Several years ago I learned a lot of valuable lessons on a few projects. I had taken on these projects with some of my partners and we all made a lot of rookie mistakes. We severely under-quoted on the projects, we didn’t get good contracts in place and the project specs were all so loosely defined at the start that we were basically rewriting the specs on a weekly basis. It was a nightmare. They were supposed to be three- to four-month projects, and it ended up taking me the better part of a year to actually wrap them up.
To make it worse, my partners backed out of the projects. Don’t get me wrong… I don’t blame them. They were absolutely justified in doing so. In fact, I would have been justified in walking away, too.
But I didn’t.
It was early in my career and I had a choice to make. I could have walked away and said “I’m not going to deal with projects like that”. Or, I could have done exactly what I did. I buckled down and delivered two of the best projects I’ve ever done. I had promised to deliver. So, I delivered.
Now, one of those clients thanked me over and over and has actually become a good friend over the years and the other client ran out of money and never even paid. There is one thing that both clients did, though.
Those two clients have brought me more leads in the past decade than anyone else, and they continue to this day. Years later, I still get calls out of the blue saying “they told me you were the man that would do what you promise and exceed expectations”.

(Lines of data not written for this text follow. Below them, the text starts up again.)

Calculated properties

- CoS₂Cl₂ in C2/m: hybrid DFT (HSE06) calculated direct band gap 1.671 eV
- Ti₂Bi₂O₇ in C2/m, (110) face, 16.7 Å film: DFT (LDA) valence band maximum below the vacuum level 6.49 eV
- Zn₃Ni₂Ti₂ in R-3m, (0001) face, 12.4 Å film: vdW-DF2 density of states within about 0.2 eV of the Fermi energy 0.634 states/eV per atom
- ordered Hf₀.₅Zr₀.₅S₃ in Pm: HSE06+D3(BJ) V/N 19.5 Å³/atom
- Rb2CuAuCl6 in I4/mmm, neutral Au vacancy, 40-atom cell: ωB97X (remark: doubtful) calculated widest band gap in the vicinity of the Fermi level 4.308 eV, calculated energy separation between the highest filled and lowest empty states 4.308 eV
- Ta2Cr3Mn in Cmmm: DFT (r2SCAN) V/N 13.4 Å³/atom
- GaLa₂Ag₃O₆ in C2/m: DFT (LDA) (remark: doubtful: it includes the strain energy of another functional's geometry) enthalpy of mixing ΔH_mix from the R-3m end members AgGaO₂ and AgLaO₂ 97.80 meV per atom
- AgHg2BSe4 in I-4, (100) surface, 14.4 Å film: hybrid DFT (HSE06) electron affinity χ 5.07 eV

Simulation summary

formula & symmetry & case & method & result & measured \\
\hline
Zn3BeSe4 & P-43m & (2 1 1) slab & DFT (r2SCAN) & surface energy per unit area 0.7 J m-2 & - \\
Al2GeS & I-42d & (1 1 0) slab & the study of adsorption in HSE06 (starting from r2SCAN's structures) & Ead of H using HSE06 -0.08 eV & - \\
K2BrCl & R-3m & - & r2SCAN+rVV10 & bulk elastic modulus 19 GPa & - \\
Y3TaN4 & Cmmm & interstitial boron atom (B_i) & DFT (r2SCAN) & binding energy of a single interstitial B atom -2.58 eV; relaxation volume of one B interstitial 19.7 Å^3; M_tot(host cell + one B atom) − M_tot(host cell) 0.00 Bohr magnetons & - \\
YbCu4Ga8 & I4/mmm & - & DFT (r2SCAN) & V/N 15 Å³/atom & volume = 14.84 Å³/atom (296 K, diffraction) \\
MnFeGaO4 & Imma & - & r2SCAN+U & D_calc 5.33 g/cm^3; energy relative to the most stable decomposition products 64 meV per atom & - \\
Ti6Co7Ga16 & I4/mmm & - & DFT (r2SCAN) & largest atomic magnetic moment 0.64 Bohr magnetons; spontaneous magnetization 0.07 T; magnitude of the spin polarization at the Fermi level 60 % & - \\
RuO4 & P-43n & interstitial Mn & the study of a defect (r2SCAN+rVV10, against HSE06's band edges) & defect formation energy E_f (EF at midgap, most favorable chemical potentials) 2.53 eV; interstitial E_f at EF = Eg/2 (elemental chemical potential) -3.70 eV & - \\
formula & symmetry & system & theory & remark & formation energy [eV] \\
\hline
Sc4As3Se & Cmmm & neutral V_As (site 2 of 2), 32-atom cell, chemical potentials of the pure elements & PET-MAD-S 1.6 (machine-learned potential) & - & 3.94 \\
ZrIr & P21/m & neutral Zr-on-Ir antisite (14-fold site), 32-atom cell, Ir-rich & PBEsol & - & 4.03 \\
Cr4Nb4CN3 & Amm2 & neutral Cr_Nb (next to 5 N), 24-atom cell, chemical potentials of the pure elements & PBEsol & - & 1.89 \\
AgNaC2 & P4/mmm & neutral Ag_Na, 32-atom cell, chemical potentials of the pure elements & PET-OMat-S (machine-learned potential) & - & 2.23 \\
Ti3NTe & Cmcm & neutral Te-on-Ti antisite (site 1 of 2), 30-atom cell, from the pure elements & PBEsol & - & 4.75 \\
AlAgBaH6 & F-43m & neutral V_Ag, 36-atom cell, chemical potentials of the pure elements & r2SCAN & doubtful: it includes the strain energy of another functional's geometry & -0.07 \\
Au2InGa2 & P63/mmc & neutral Ga-on-In antisite, 30-atom cell, from the pure elements & PET-OMAD-S (machine-learned potential) & - & 0.09 \\
W3TaSSe7 & Pm & neutral Se_i, 24-atom cell, chemical potentials of the pure elements & rVV10 & doubtful: the cells may differ in a second way, such as a distortion that only some of them made, so their differences needn't come from the stated change & 2.97 \\
HfTi3CN3 & Amm2 & neutral V_N (next to 1 Hf and 5 Ti), 32-atom cell, chemical potentials of the pure elements & r2SCAN & - & 3.19 \\
Cu5AsSe6 & C2/m & neutral Se vacancy (site 1 of 2), 36-atom cell, from the pure elements & HSE06 & doubtful: it includes the strain energy of another functional's geometry & -0.04 \\
TiMo2Se6 & P3m1 & neutral Mo vacancy (site 1 of 2), 36-atom cell, from the pure elements & rVV10 & - & 4.55 \\
Ge4SSeTe2 & R3m & neutral Se vacancy, 32-atom cell, from the pure elements & MS1 & doubtful: it includes the strain energy of another functional's geometry & 1.49 \\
Calculated properties

r2SCAN meta-GGA gives B1 BeO a calculated VBM–CBM gap of 9.4 eV. In the lab, BeO (P63mc) shows a band gap of 10.6 eV.

HSE06 hybrid DFT predicts that Ta6CP5 in No. 38 has a calculated VBM–CBM gap of 0.0 eV.

DFT (PBEsol) gives PbGe2SeTe2 in No. 139 a calculated VBM–CBM gap of 0.2 eV.

DD-RSH-CAM gives C6H6Cl6FeO9Ru2 in No. 2 (external pressure of 0.5 GPa) a calculated VBM–CBM gap of 5.9 eV.

r2SCAN0 predicts that CaH2 in Fm-3m (+0.5% biaxial strain in the (001) plane) has a calculated VBM–CBM gap of 2.0 eV.

HISS gives InAu3Mn in No. 11 a calculated VBM–CBM gap of 0.0 eV.

r2SCAN meta-GGA gives alpha-PbO2 in Pbcn (+1.6% uniaxial strain along [001]) a calculated VBM–CBM gap of 0.0 eV. When unstrained PbO2 (β, P42/mnm) is measured, the optical gap is 1.7 eV.

PBEsol+U+SOC gives Al4CuPtBa2 in No. 38 a calculated VBM–CBM gap of 0.0 eV.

Compound & Method & Remark & Surface reaction energy ΔE, each adsorbate in its own cell [eV] \\
\hline
elementary step CH$_{2}$C(C)CC(CH)CH* + * → CH$_{2}$C(C)CCCH* + CH* on Ru(10$\bar{1}$5) & optB88-vdW//rev-vdW-DF2 & not checked against measurements & -0.77 \\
DFT results

* Cu2B2SeS3 [C2]: HSE06 calculated band gap 2.5 eV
| compound | space group | system | method | remark | result |
|---|---|---|---|---|---|
| tetragonal GeMg2Sb4Si | I-4, tetragonal | - | TM | - | calculated band gap Eg 0.59 eV |
| tetragonal AlLiO2 | I-42d, tetragonal | - | MACE-MPA-0+D3(BJ) (machine-learned potential) | without LO-TO splitting | highest Γ-point phonon frequency 745 cm^-1 |
| orthorhombic HfNi2Sc | Cmmm, orthorhombic | - | PET-OMat-S (machine-learned potential) | - | maximum zone-centre vibrational frequency of the computational cell 230.8 cm^-1 |
| monoclinic Ag5Ba2SSbSe5 | Cm, monoclinic | - | SevenNet-0 (machine-learned potential) | - | heat of formation -0.71 eV/atom |
| tetragonal CdPbSb4Sn2 | I-4, tetragonal | ε_biax = +1.6% in the (001) plane | PBEsol | - | frequency of the lowest Γ-point optical mode (negative values denote imaginary frequencies) 18.62 cm^-1 |
| trigonal HfSeTe | P3m1, trigonal | at a pressure of 1.5 GPa | sX-LDA | - | volume per atom 24.8 Å3/atom |
| tetragonal Pd4Ru2Sc3Zr3 | I4/mmm, tetragonal | - | HSE06 | - | electronic DOS in a window of about ±0.4 eV centered on the Fermi energy 0.491 states/eV per atom |
| Ba3Ti2S6 | I4/mmm | -1% biaxial strain in the (001) plane | rev-vdW-DF2 | - | magnetization M 0.03 Bohr magnetons per atom |
| NbAs | I41md | - | BLYP | - | frequency of the lowest Γ-point optical mode (negative values denote imaginary frequencies) 133.5 cm^-1 |
| Ta3V2W | Cmmm | on the lattice of Ta3Nb2W | PBEsol | - | electronic DOS in a window of about ±0.2 eV centered on the Fermi energy 1.424 states/eV per atom |
| CsRbSe | F-43m | - | PBEsol | - | heat of formation -1.07 eV/atom |
| TaV | Pm-3m | 1 + 1 superlattice | LDA+SOC | - | electronic DOS in a window of about ±0.4 eV centered on the Fermi energy 1.628 states/eV per atom |
| trigonal B4In2P3Sb3 | P3m1, trigonal | - | r2SCAN | without LO-TO splitting | highest Γ-point phonon frequency 734 cm^-1 |
| tetragonal NbRh | P4/mmm, tetragonal | - | CHGNet 0.3.0 (machine-learned potential) | without LO-TO splitting | highest Γ-point phonon frequency 122 cm^-1 |
| Zr2MoAu | Fm-3m | +1% biaxial strain in the (001) plane | HSE06 | - | volume per atom 19.1 Å3/atom |
| cubic AsCu3Se4 | P-43m, cubic | - | r2SCAN+D4 | - | volume per atom 21.1 Å3/atom |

First-principles data

1. WP2 [Cmc21], Al substituting for W, 12.5% Al: r²SCAN a-axis lattice constant 3.222 Å, unit-cell edge length b 11.20 Å, unit-cell parameter c 4.982 Å, average distance from the dopant site to its 7 nearest neighbors 2.567 Å, volume change per atom 1.304 %
2. cubic PdSbF6 [Fm-3m], (001) facet, 4.2-Å-thick slab: r²SCAN surface energy σ 0.09 J/m^2
3. orthorhombic Fe2Ni3Al3 [Amm2]: GGA-PBEsol ΘD (elastic) 442.2 K
4. orthorhombic KNaPdS2 [Cmc2_1], (010) facet, 5.5-Å-thick slab: GGA-PBEsol surface energy σ 0.40 J/m^2
5. tetragonal MgGa2SnAs4 [I-42m], Ge-on-Ga substitution, on 1 of 8 sublattice sites: r²SCAN a-axis lattice constant 5.877 Å, unit-cell parameter c 11.74 Å, average distance from the dopant site to its 4 nearest neighbors 2.527 Å, volume change per atom 0.903 %
6. lacunar spinel Ti4GaS8, (001) facet, 9.8-Å-thick slab: r²SCAN vacuum work function 4.82 eV
7. Hf3TiSe8 [P2/m]: HSE06+D3 computed lowest direct band-gap energy E_dir 0.871 eV
8. monoclinic Be2CdSe3 [Cc]: GGA-PBEsol ΔHf -0.69 eV atom⁻¹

Computed values

C<sub>2</sub>HfTaV (space group #160)
functional: MACE-MPA-0 (machine-learned potential)
remark: without LO-TO splitting
highest phonon wavenumber at q = 0 (without LO–TO splitting): 603 cm^-1

Ag<sub>3</sub>Al<sub>2</sub>Cu<sub>2</sub> (space group #160)
functional: PET-MAD-S 1.6 (machine-learned potential)
remark: without LO-TO splitting
highest phonon wavenumber at q = 0 (without LO–TO splitting): 300 cm^-1

HgNaSe (space group #12)
functional: PET-OMat-S (machine-learned potential)
remark: without LO-TO splitting
highest phonon wavenumber at q = 0 (without LO–TO splitting): 224 cm^-1

CoHfSi<sub>2</sub>Zr (space group #12)
functional: PET-OMat-S (machine-learned potential)
remark: without LO-TO splitting
highest phonon wavenumber at q = 0 (without LO–TO splitting): 414 cm^-1

Hf4TiSSe9 (space group Cm)
functional: PET-OMAD-S+D3(BJ) (machine-learned potential)
remark: without LO-TO splitting
highest phonon wavenumber at q = 0 (without LO–TO splitting): 316 cm^-1

Au6Sn2Bi (space group C2/c)
functional: PBEsol
remark: without LO-TO splitting
highest phonon wavenumber at q = 0 (without LO–TO splitting): 156 cm^-1

Au<sub>4</sub>GaSc<sub>2</sub>Zn (space group #166)
functional: PBEsol
remark: without LO-TO splitting
highest phonon wavenumber at q = 0 (without LO–TO splitting): 225 cm^-1

FeBi2SnO6 (space group P21/c)
functional: SevenNet-0 (machine-learned potential)
remark: without LO-TO splitting
highest phonon wavenumber at q = 0 (without LO–TO splitting): 561 cm^-1

Au<sub>3</sub>BiSn<sub>3</sub> (space group #148)
functional: PBEsol
remark: without LO-TO splitting
highest phonon wavenumber at q = 0 (without LO–TO splitting): 148 cm^-1

Pt<sub>5</sub>Rh<sub>4</sub>Zn (space group #123)
functional: PBEsol
remark: without LO-TO splitting
highest phonon wavenumber at q = 0 (without LO–TO splitting): 223 cm^-1

AgSb<sub>4</sub>Sn<sub>5</sub> (space group #139)
functional: PBEsol
remark: without LO-TO splitting
highest phonon wavenumber at q = 0 (without LO–TO splitting): 142 cm^-1

BrCl<sub>5</sub>Cs<sub>2</sub>Ge (space group #107)
functional: PBEsol
remark: without LO-TO splitting
highest phonon wavenumber at q = 0 (without LO–TO splitting): 296 cm^-1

Every time that happens it reminds me that sometimes you lose your shirt on a project and that’s just what you have to do. It’s just the cost of doing business once in a while. You can whine about it and walk away or under-deliver and have a miserable experience with a client, or you can man up and produce the kind of quality work you agreed to deliver and want to be known for, even in a situation where others would bail.
You have to choose your battles in business and it’s always easier to recover from an unprofitable project than it is to recover from a broken reputation. You’ll never regret delivering quality if delivering quality is what you set out to do.